Updated: Nov 13
Her name was Jane West nee Weier. My beautiful late mom, Standing at no more than 5"-4, she made up for that in her towering presence where philanthropy was concerned. She was the epitome of a woman of substance.
We always had “stray people" in and out of our house. A house that was already so full with six of my siblings. I was too young to understand then, but now I do. Her heart was big enough to accommodate everyone. In her very quiet, unassuming way, she just got on with the business of being “there for us all”. We had precious little ourselves, yet she always had a way of making sure there was at least one decent meal on the table, humble as it was.
My siblings would relate to how difficult those times were before I arrived (I am the youngest of 7). Mom would be a part of the women’s guild in a sleepy little hollow called Gwanda in the then Rhodesia. Working her way to being the president of the institution. How she would sacrifice so much to make sure somehow we were all clothed, fed, and, even more importantly, educated. A talented seamstress and faith-filled woman, she would often make aprons to sell to earn a “few shillings,” as she would say. Always on the lookout for where she could help, she quietly just got on with it. There was no Facebook or Instagram in those days to “show” what she was doing or even talk about it. No accolades, no glory-seeking... But such was the way of so many of our grande ladies who went before us.
I am just so grateful that I was able to garner so much during the time she was with me. I was gifted a great teacher in the ways of philanthropy, the ways of giving back, the ways of forgiveness and love, and the ways of a strong faith. You see, I find that so many don’t quite get it. It should never be about anything other than helping your fellowman where and when you can.

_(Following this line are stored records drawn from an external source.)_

Calculated properties

| Crystal | Space group | Case | Method | Remark | Result | measured |
|---|---|---|---|---|---|---|
| NpBr3 | P63/m | +2.4% biaxial strain in the (0001) plane, other dimensions held | HSE03 | - | computed electronic band gap 3.08 eV | - |
| W₆PtCu | #123 | - | EAM (force field) | - | compression modulus 149 GPa | - |
| FeCo₂Ni | #119 | (001) plane strained biaxially by -1.6% | DFT (LDA) | - | atomic volume 10.1 A^3/atom | - |
| Sc₄ZrFe₅ | #123 | under an applied pressure of 6 GPa | HSEsol | doubtful | computed electronic band gap 0.00 eV | - |
| Zn₇PbSe₇Te | #156 | - | PET-OMAD-S (machine-learned potential) | without LO-TO splitting | maximum zone-center phonon frequency (no LO-TO splitting) 231 cm⁻¹ | - |
| Pb5Se4Te | I4/m | - | SOGGA | - | Hill-averaged shear modulus GH 28.88 GPa; E_Hill 73.26 GPa; C11 123.7 GPa; C12 26.93 GPa; C13 9.69 GPa; C33 134.4 GPa | - |
| Na₄Co₃IrTe₈ | #166 | - | DFT (PBEsol) | - | atomic volume 27.6 A^3/atom | - |
| Ti₃Fe₂Pt | #123 | - | hybrid DFT (HSE06) | - | computed electronic band gap 0.00 eV | - |
| Pd₂AuCuSn₄ | #164 | - | DFT (r2SCAN) | - | density ρ 9.694 g/cm3; average nearest-neighbor distance 2.698 Å; unit-cell edge length a 4.142 Å; lattice parameter c 10.93 Å; mean bond length between the Pd site and its 8 nearest neighbours 2.740 Å | - |
| Ir3Si2 | P-3m1 | - | r2SCAN+rVV10 | - | electronic density of states near the Fermi level (within about 0.2 eV) 0.194 states/eV per atom | - |
| Rb₂SCl₄ | #139 | - | hybrid DFT (HSE06) | - | atomic volume 33.8 A^3/atom | - |
| RhCu₃Al₄ | #123 | - | MACE-MPA-0 (machine-learned potential) | - | atomic volume 13.2 A^3/atom | - |
| CaMgSn2O6 | Pmn21 | - | DFT (r2SCAN) | - | atomic volume 11.7 A^3/atom | - |
| Y2AuPd3 | P4mm | - | r2SCAN+SOC | doubtful | electronic density of states near the Fermi level (within about 0.2 eV) 0.394 states/eV per atom | - |
| H3CdSCl3 | Pm | - | DFT (LDA) | doubtful: it relaxed to a cell whose proportions differ from the given one's by over 8% | formation enthalpy -0.85 eV/atom | - |
| RuIrNi₃Al₅ | #99 | (001) plane strained biaxially by +3% | DFT (PBEsol) | - | atomic volume 12.7 A^3/atom | - |
| Mg₂Pb₅S₅Se₂ | #160 | - | PET-OMAD-S (machine-learned potential) | without LO-TO splitting | maximum zone-center phonon frequency (no LO-TO splitting) 293 cm⁻¹ | - |
| α-GeSe | - | +0.75% axial strain in the [010] direction | r2SCAN+rVV10 | - | atomic volume 23.7 A^3/atom | unstrained GeSe (Pnma): volume = 22.57 Å³/atom (diffraction) |
| Pb₂ZrO₄ | #139 | keeping the Ba₂ZrO₄ lattice | hybrid DFT (HSE06) | - | computed smallest direct gap 2.787 eV | - |
| NiRh2S4 | Fd-3m | - | PET-OMat-S (machine-learned potential) | - | formation enthalpy -0.48 eV/atom | - |
| SrMg2Hg6 | Immm | +2.4% biaxial strain in the (001) plane | hybrid DFT (HSE06) | - | atomic volume 26.1 A^3/atom | - |
| LaH₂Br | #166 | - | DD-r2SCANH | - | computed smallest direct gap 4.256 eV | - |
| BaCa2NP | P4/mmm | - | DFT (LDA) | - | computed electronic band gap 0.00 eV | - |
| delafossite YCuO₂ | #166 | (10-10) plane strained biaxially by +1.2% | QSGW | - | computed electronic band gap 5.26 eV | unstrained YCuO2 (phase not stated): optical gap = 3.5 eV |
| Y₃MnAl₃Pb₂ | #189 | - | DFT (r2SCAN) | - | electronic density of states near the Fermi level (within about 0.2 eV) 0.524 states/eV per atom; spin polarization near EF -19.83 %; maximum spin magnetic moment on a single atom 3.337 μB | - |
| AuAg₆ | #166 | - | AM05 | - | electronic density of states near the Fermi level (within about 0.2 eV) 0.283 states/eV per atom | - |
| C₁₄H₁₄N₄O₄ | #2 | - | vdW-DF3-opt2 | - | computed electronic band gap 1.58 eV | - |
| Ta₂WNbSe₈ | #187 | - | r2SCAN+D3(BJ) | - | formation enthalpy -0.85 eV/atom | - |
| HfZr4C4As | I4/mmm | - | SCAN | - | electronic density of states near the Fermi level (within about 0.2 eV) 0.186 states/eV per atom | - |
| Ag2ZnO4 | Fd-3m | on the lattice of Cu2ZnO4 | DFT (PBEsol) | doubtful: a missing or small moment may come from starting with too little spin, or none | computed electronic band gap 0.00 eV | - |
| Fe11Si5 | Pm-3m | - | hybrid DFT (HSE06) | - | electronic density of states near the Fermi level (within about 0.4 eV) 0.406 states/eV per atom; spin polarization near EF -46.33 %; maximum spin magnetic moment on a single atom 3.082 μB | - |
| NaCuC₂ | #123 | - | r2SCAN+D3(BJ) | - | average electron effective mass 0.33 m0 | - |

To not cross on the other side of the road to avoid the discomfort of dealing with a homeless person... to be able to put out your hand to take another's hand in yours and say, "I am here for you," and you do not need to repay me. To not make a song and dance about what you do. It should be about the fulfilment of being a part of something greater than yourself. doing things with no expectation of reward. My journey then begins with my humble upbringing, from leaving Gwanda at 2 years old to flying across the oceans, emigrating from Zimbabwe, to finally reside in the UK. Far from my homeland and all that I loved and knew, but now in a position to emulate all that Mom tried so hard to achieve in the ways of giving back... ( to be cont ..)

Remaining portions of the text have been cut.